Assignment. In the Flink thread below, which feature does Hequn Cheng suggest adding to the roadmap?

Re: [DISCUSS] Adding a mid-term roadmap to the Flink website

2019-02-26 Thread Stephan Ewen
Here is the pull request with a draft of the roadmap:
https://github.com/apache/flink-web/pull/178

Best,
Stephan

On Fri, Feb 22, 2019 at 5:18 AM Hequn Cheng  wrote:

> Hi Stephan,
>
> Thanks for summarizing the great roadmap! It is very helpful for users and
> developers to track the direction of Flink.
> +1 for putting the roadmap on the website and update it per release.
>
> Besides, would be great if the roadmap can add the UpsertSource
> feature(maybe put it under 'Batch Streaming Unification').
> It has been discussed a long time ago[1,2] and is moving forward step by
> step.
> Currently, Flink can only emit upsert results. With the UpsertSource, we
> can make our system a more complete one.
>
> Best, Hequn
>
> [1]
> http://apache-flink-mailing-list-archive.1008284.n3.nabble.com/DISCUSS-TABLE-How-to-handle-empty-delete-for-UpsertSource-td23856.html#a23874
> [2] https://issues.apache.org/jira/browse/FLINK-8545
> 
>
>
>
> On Fri, Feb 22, 2019 at 3:31 AM Rong Rong  wrote:
>
>> Hi Stephan,
>>
>> Yes. I completely agree. Jincheng & Jark gave some very valuable
>> feedbacks and suggestions and I think we can definitely move the
>> conversation forward to reach a more concrete doc first before we put in to
>> the roadmap. Thanks for reviewing it and driving the roadmap effort!

Dataset content.
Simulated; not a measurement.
{"formula": "Sc2ZrPd4Si4", "space_group": "Immm", "property": "electric field gradients and quadrupole couplings", "method": {"name": "r²SCAN", "program": "our DFT code", "known_error": "In our tests on 74 crystals, 83 quadrupole couplings of various elements lay typically 10% from the measured ones, and within 25% four times in five, though small ones can be far off."}, "notes": ["The gradients are for atoms at rest. Vzz is the tensor's principal value of largest size. A coupling is the size of eQVzz/h, for the isotope's tabulated quadrupole moment Q (Stone, IAEA, INDC(NDS)-0833, 2021). A site's number counts its element's sites in the structure's order.", "The gradient at Pd is what is left of large parts that cancel. In our repeats of gradients over 0.3 × 10²¹ V/m² that passed our other checks, our DFT code's and VASP's sizes differed by over a quarter at 3 of 36 sites of Pd and 12 of 55 of Pt."], "caution": "Some of these results are doubtful; see the notes after them.", "values": {"sites": {"Sc": {"Vzz_1e21_V_per_m2": 0.98, "asymmetry": 0.42, "Vzz_axis": "along b", "isotope": "45Sc", "quadrupole_coupling_size_MHz": 5.2, "highest_NQR_line_MHz": 1.09}, "Zr": {"Vzz_1e21_V_per_m2": -2.83, "asymmetry": 0.45, "isotope": "91Zr", "quadrupole_coupling_size_MHz": 12.0, "highest_NQR_line_MHz": 3.48}, "Pd": {"Vzz_1e21_V_per_m2": -3.91, "asymmetry": 0.26, "isotope": "105Pd", "quadrupole_coupling_size_MHz": 62.5, "highest_NQR_line_MHz": 18.5}, "Si1": {"Vzz_1e21_V_per_m2": 2.99, "asymmetry": 0.14}, "Si2": {"Vzz_1e21_V_per_m2": -1.49, "asymmetry": 0.58}}}, "structure": {"cell": {"a": 3.951, "b": 6.804, "c": 13.137}, "sites": [["Sc", "4i", 0, 0, 0.378], ["Zr", "2b", 0, 0.5, 0.5], ["Pd", "8l", 0, 0.2025, 0.1742], ["Si", "4g", 0, 0.3127, 0], ["Si", "4j", 0.5, 0, 0.2177]], "relaxed_in": "r²SCAN", "starting_structure": "a calculated one from the Open Quantum Materials Database"}, "ground_state": {"method": "r²SCAN", "program": "our DFT code", "energy_above_hull_meV_per_atom": 7, "magnetic_order": "none"}, "notes_on_the_results": {"notes": ["At Zr, Pd, Si1 and Si2, a coarser mesh of k-points may change the gradient by up to a quarter, or by 0.04 × 10²¹ V/m² where it is small."]}, "run_times": {"this_property": ["Our DFT code, r²SCAN single point with electric field gradients (11 atoms, 1,080 k-points): 13 s on 16 vCPUs (AMD EPYC).", "Our DFT code, r²SCAN single point with electric field gradients (11 atoms, 540 k-points): 23 s on 4 vCPUs (AMD EPYC).", "Together these used 5.0 vCPU-minutes."]}}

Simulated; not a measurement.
{"formula": "Rb3IrH6", "space_group": "Fm-3m", "property": "effective masses", "method": {"name": "r²SCAN without spin–orbit coupling or phonons, as the bare bands' conductivity masses, averaged over each edge's carriers at 300 K", "program": "The DFT code and BoltzTraP2 26.3.1"}, "notes": ["The distance to the next band is the least at one k-point, among the states within 0.1 eV of the edge.", "Spin–orbit coupling on its heavy atoms can change the masses markedly.", "Values are capped at 50 mₑ. A heavier mass is only rough, and the interpolation's noise can make it far too light.", "The remaining notes are on the crystal's structure and ground state.", "The gap in r²SCAN is typically 20 to 30% too narrow, by our tests.", "With spin–orbit coupling a gap in r²SCAN is usually too narrow, so it needn't be nearer the real one than the gap without."], "caution": "Some of these results are doubtful; see the notes after them.", "structure": {"cell": {"a": 8.681}, "sites": [["Rb", "4a", 0, 0, 0], ["Rb", "8c", 0.25, 0.25, 0.25], ["Ir", "4b", 0.5, 0.5, 0.5], ["H", "24e", 0.3071, 0, 0]], "relaxed_in": "r²SCAN", "starting_structure": "a calculated one from the Alexandria database"}, "values": {"electron_mass_mₑ": 0.59, "electron_density_of_states_mass_mₑ": 1.3, "effective_density_of_conduction_states_at_300_K_per_cm3": 3.7e+19, "conduction_bottom_at": "X", "distance_to_the_next_conduction_band_eV": 0.75, "hole_mass_mₑ": "over 50", "hole_density_of_states_mass_mₑ": "over 50", "valence_top_at": "W", "distance_to_the_next_valence_band_eV": 0.0}, "ground_state": {"method": "r²SCAN", "program": "dft", "energy_above_hull_meV_per_atom": 0, "magnetic_order": "none"}, "notes_on_the_results": {"notes": ["The valence band comes within 0.02 eV of its top at X too.", "Holes, whose edge lies at W: 75 mₑ in all directions. Their band comes within 0.02 eV of that edge at X, where the gap counts as direct. Their density-of-states mass, with all bands and valleys, is 78 mₑ. At the edge's own wavevector, the next band lies 0.07 eV lower. Among the states within 0.1 eV of the edge, that vertical distance falls to zero.", "With spin–orbit coupling the valence top is at Γ, so the holes' masses may differ from these."], "on_the_method": {"known_error": "We have no test on bands as narrow as its holes', whose masses depend strongly on the functional, and whose real carriers often hop as small polarons."}}, "run_times": {"this_property": ["r²SCAN single point with band energies, 5 runs (10 atoms, 4×4×4 k-mesh): from 3 s (bands at 20 k-points) to 4 s (bands at 49 k-points) on 4 vCPUs (AMD EPYC), summing to 18 s.", "r²SCAN single point with band energies, 2 runs (10 atoms, 4×4×4 k-mesh, bands at 320 k-points): 4 to 8 s each on 16 vCPUs (AMD EPYC).", "BoltzTraP2, band interpolation and Boltzmann transport (10 atoms, 4 bands, 235 irreducible k-points): 11 s on 4 vCPUs (Intel Xeon).", "Together these used 5.1 vCPU-minutes."]}}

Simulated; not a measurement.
{"step": "Al(N(CH3)2)(CH3)2* → Al(N(CH3)2)(CH3)* + CH3*", "face": "γ-TiAl(110)", "about": "Part of a network of reactions for the thermal atomic layer deposition of TiAl on itself. The slab was cut from the crystal at rev-vdW-DF2's lattice (a = 2.808, c = 4.064 Å), and is 8.4 Å thick, with its lowest 57% of atoms held and Al outermost. Its indices are those of the usual four-atom cell, whose a is √2 times that one. In rev-vdW-DF2 it had the lowest surface energy, by only 1 to 3%, of 8 endings of 5 low-index faces that aren't polar, each in its smallest cell, at chemical potentials midway between those of the film's equilibria with its two neighbouring solids. In rev-vdW-DF2's tests of this slab with Cl, CO and an adatom, a finer k-mesh than the energies' moved an energy of adsorption by up to 0.02 eV (1.3%), a wider cell (where the site was the same) by 0.02 eV (1.4%), and more held layers by 0.09 eV (6.0%), where the percentages are of those energies' mean size. The film is taken to be this form of the crystal, though it may grow in another, or be amorphous. The clean slab has no moment in rev-vdW-DF2, but r²SCAN+rVV10 has a magnetic state that is 5 meV an atom lower, which isn't used.", "method": "Plane-wave PAW DFT in our DFT code. rev-vdW-DF2 made the structures and vibrations, from starts that learned potentials proposed, and r²SCAN+rVV10, optB88-vdW and RPBE are single points on those structures. optB88-vdW is close kin to rev-vdW-DF2, so their agreement shows little, and RPBE has no dispersion, so it binds large fragments too weakly. A star marks what is adsorbed. Each fragment is alone in its cell on a clean face, where a film that grows is crowded and rough. Energies are electronic, with no zero-point energy unless they say so. The slab is Al48Ti36, with its lowest 48 atoms held, in a cell of 1.37 nm² by 25 Å, with a dipole correction. Its k-mesh is 2×2 shifted for structures and 3×3 for energies, which are extrapolated from a Gaussian smearing of 0.2 eV. Each energy had a search for lower electronic states. rev-vdW-DF2's also tested for a magnet, and the other methods have spin only where it found one. Reactants and products are each at their lowest found, and apart, from runs that aren't among those timed here. Free molecules and solids were relaxed in rev-vdW-DF2 too, in cells and meshes of their own, and each method has one cutoff for them and the slab. Atoms count as bonded within 1.22 times the sum of their covalent radii plus 0.1 Å, and hollows of different stacking aren't told apart.", "search": "The learned potential PET-MAD began 18 scans and 40 guesses with the bonds half made, and refined the lowest, which it also tried at 24 other places. Another learned potential climbed from 32 copies of the lowest tops. DFT tried 3 of the lowest paths, and a lower one may exist. Moves between sites and conformers are taken to be faster than the step. One calculator jumped between all these structures, which is the likely cause of any warning on its trajectory's energy.", "known_errors": ["Against 15 barriers of small molecules on Ru, Rh, Ir and NiAl, derived from measurements (three are those of functionals that match molecular beams, one of them RPBE), the mean absolute error was 0.41 eV (46% of the mean size) in rev-vdW-DF2, 0.50 (55%) in r²SCAN+rVV10, 0.35 (39%) in optB88-vdW and 0.16 (18%) in RPBE. On average rev-vdW-DF2 put the 7 from the gas 0.56 eV (77%) too low, the 5 splittings on the surface 0.29 eV (31%) too low and the 3 recombinations 0.28 eV (22%) too high. In rev-vdW-DF2, 29 differences between them of over 0.2 eV (0.87 on average) were 58% off, and 86% had the right sign. So rev-vdW-DF2 missed our pass mark (0.2 eV and 25%, with differences under 50% off and 85% right in sign). RPBE met it. Trends between faces are barely tested. No measured case had a halogen, a precursor or a large ligand, or was on Mo or a silicide.", "In all 26 whole reactions that were checked against tabulated enthalpies (of metal halides, carbonyls and RuO₄), all four methods put the way from the gaseous precursor to the film too far uphill, by a mean 1.6 to 1.9 eV a molecule (47% to 57% of the mean size). Their spread doesn't show this error, and how it's shared among the steps is unknown.", "A random 162 steps were searched again on PET-MAD alone, about three times as hard and from another seed. In rev-vdW-DF2 its top was over 0.1 eV lower (about 14% of a typical barrier) in 24, and that much higher in 11. Only 10 of the lower ones were converged saddles that lead to the products, and those were at most 0.5 eV lower.", "As a test of the program alone, VASP made r²SCAN+rVV10 single points on the same structures for 83 steps of smaller fragments without spin. Its barriers differed from our DFT code's by a mean 0.003 eV (0.5% of their mean size), and by at most 0.01."], "outcome": "In DFT a rough band between a minimum of the reactants and one of the products showed no saddle above both, so the top is the highest minimum on it.", "top_above_the_reactants_eV": {"rev-vdW-DF2": -0.05, "r²SCAN+rVV10": -0.04, "optB88-vdW": -0.05, "RPBE": -0.09, "range": "0.05 eV, of values near zero (0.01 eV without RPBE)"}, "top_above_the_free_molecule_eV": {"rev-vdW-DF2": -1.81, "r²SCAN+rVV10": -2.03, "optB88-vdW": -1.81, "RPBE": -0.68, "range": "1.35 eV, 85% of their mean size (0.22 eV without RPBE)", "signs": "agree"}, "reaction_energy_eV": {"rev-vdW-DF2": -0.06, "r²SCAN+rVV10": 0.02, "optB88-vdW": -0.08, "RPBE": -0.26, "range": "0.28 eV, 267% of their mean size (0.10 eV without RPBE)", "signs": "too near zero to tell"}, "rates": {"about": "By transition-state theory, at kT/h over the highest in free energy of the top and the two sides, with no tunnelling, diffusion or count of equivalent paths. Where two fragments meet, a constant is per site, and is to be multiplied by both coverages. The adsorbate's atoms vibrate harmonically on a rigid slab, with imaginary modes and those under 50 cm⁻¹ raised to that, which understates the entropy of what is loosely bound.", "°C": [200, 300, 400], "forward": "In every method its free energy only falls, so it's at the theory's ceiling of kT/h, about 1e13 per s.", "backward": {"rev-vdW-DF2_zero_point_change_to_the_top_eV": 0.03, "rev-vdW-DF2_prefactor_over_the_top_at_300_°C_per_s": "2.6e+11", "log10_rate_constant_per_s": {"rev-vdW-DF2": [10.3, 10.5, 10.7], "r²SCAN+rVV10": [11.2, 11.3, 11.3], "optB88-vdW": [10.2, 10.4, 10.6], "RPBE": [8.2, 8.8, 9.2], "range": [3.0, 2.5, 2.1], "range_without_RPBE": [1.0, 0.9, 0.7]}}, "from_the_gas": {"about": "Of an ideal gas that is trapped at every collision, and then either leaves or takes this step, on 15 sites a nm².", "collisions_per_site_and_s_at_10_Pa": [8000.0, 7300.0, 6700.0], "log10_chance_per_collision": {"rev-vdW-DF2": [0.0, 0.0, 0.0], "r²SCAN+rVV10": [0.0, 0.0, 0.0], "optB88-vdW": [0.0, 0.0, 0.0], "RPBE": [-1.1, -1.9, -2.4], "range": [1.1, 1.9, 2.4], "range_without_RPBE": [0.0, 0.0, 0.0]}}}, "in_rev-vdW-DF2": {"apart": {"Al(N(CH3)2)(CH3)2*": "Al to 2 Al and 1 Ti; C to 1 Al; N to 1 Al", "Al(N(CH3)2)(CH3)*": "Al to 4 Al and 1 Ti; N to 1 Al", "CH3*": "C to 1 Al"}, "along_the_path": {"before": {"eV_against_the_top_on_the_structures_mesh": 0.0, "parting_Al1–C6_Å": 2.33, "bonded": "Al to 4 Al and 1 Ti; C to 1 Al; N to 1 Al"}, "top": {"eV_against_the_top_on_the_structures_mesh": 0.0, "parting_Al1–C6_Å": 2.33, "bonded": "Al to 4 Al and 1 Ti; C to 1 Al; N to 1 Al"}, "after": {"eV_against_the_top_on_the_structures_mesh": -0.05, "parting_Al1–C6_Å": 3.2, "bonded": "Al to 4 Al and 1 Ti; C to 1 Al; N to 1 Al"}}, "at_the_top": {"bonds_to_the_slab_Å": {"Al1–Al(s)": [2.67, 2.83, 3.01, 3.13], "Al1–Ti(s)": [2.85], "C6–Al(s)": [2.14], "N14–Al(s)": [2.01]}, "own_bonds_Å": {"Al1–C2": 1.99, "Al1–C6": 2.33, "Al1–N14": 2.01, "C10–N14": 1.48, "N14–C15": 1.48}, "bader_charge_e": -0.99, "bader_charges_e": {"Al1": 1.5, "C2": -0.69, "C6": -0.85, "C10": 0.29, "N14": -1.5, "C15": 0.29}, "work_function_eV": {"clean": 4.29, "with_it": 3.93}, "d_band_centre_of_the_bonded_atoms_when_clean_eV": 1.13, "largest_move_of_a_slab_atom_Å": 0.26, "wavenumbers_cm-1": "81 85 101 116 120 151 177 187 192 204 221 258 263 275 321 325 376 450 481 543 585 621 645 664 882 1023 1079 1095 1139 1180 1195 1204 1373 1385 1389 1393 1406 1414 1420 1439 1440 1455 2870 2886 2891 2904 2920 2946 2953 2957 2964 2975 2978 2997", "structure_Å": "Al1 0.00 0.00 1.59; C2 -0.22 1.44 2.96; H3 0.52 2.25 2.82; H4 -1.22 1.91 2.90; H5 -0.12 1.05 3.99; C6 -1.83 -1.20 2.40; H7 -1.05 -1.21 3.19; H8 -2.26 -2.21 2.46; H9 -2.60 -0.48 2.74; C10 2.56 -0.35 2.97; H11 2.18 -0.20 4.00; H12 2.75 0.64 2.53; H13 3.52 -0.89 3.02; N14 1.58 -1.10 2.15; C15 1.30 -2.39 2.81; H16 0.54 -2.96 2.25; H17 0.92 -2.22 3.84; H18 2.21 -3.01 2.88; Ti(s) 0.10 0.17 -1.25; Al(s) 2.14 -1.25 0.22; Al(s) -1.95 -1.23 0.26; Al(s) 2.13 1.61 -0.05; Al(s) -1.94 1.62 -0.05"}}, "notes": ["No barrier was sought between the gas and its adsorbed state.", "In rev-vdW-DF2, r²SCAN+rVV10, optB88-vdW, RPBE the top lies below the reactants or the products, so the barrier is only the rise to the higher of those."], "run_times": ["a search for a fragment's poses with the learned potential PET-MAD (102 atoms): 740 s on 16 vCPUs (AMD EPYC).", "a search for a step's saddles with the learned potential PET-MAD (102 atoms): 729 s on 16 vCPUs (AMD EPYC).", "rev-vdW-DF2 search for a saddle and its ends in our DFT code, with the learned potential PET-MAD choosing the steps, 2 runs (102 atoms): 377 to 816 s each on 16 vCPUs (AMD EPYC).", "rev-vdW-DF2 relaxation of a slab in our DFT code (84 atoms): 24 s on 16 vCPUs (AMD EPYC).", "rev-vdW-DF2 single point on a slab in our DFT code, with a search for lower electronic states, 3 runs (84 to 102 atoms): 22 to 465 s each on 16 vCPUs (AMD EPYC, Intel Xeon).", "r²SCAN+rVV10 single point on a slab in our DFT code, with a search for lower electronic states, 2 runs (84 to 102 atoms): 85 to 119 s each on 16 vCPUs (AMD EPYC).", "optB88-vdW single point on a slab in our DFT code, with a search for lower electronic states, 2 runs (84 to 102 atoms): 35 to 75 s each on 16 vCPUs (AMD EPYC, Intel Xeon).", "RPBE single point on a slab in our DFT code, with a search for lower electronic states, 2 runs (84 to 102 atoms): 26 to 45 s each on 16 vCPUs (AMD EPYC).", "searches for saddles and their ends with a learned potential, and not DFT (102 atoms): 14 s on one shared H100.", "rev-vdW-DF2 force constants of an adsorbate by finite differences in our DFT code, 3 runs (102 atoms): 469 to 1,042 s each on 16 vCPUs (AMD EPYC, Intel Xeon)."]}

Output of the exercise. The UpsertSource feature.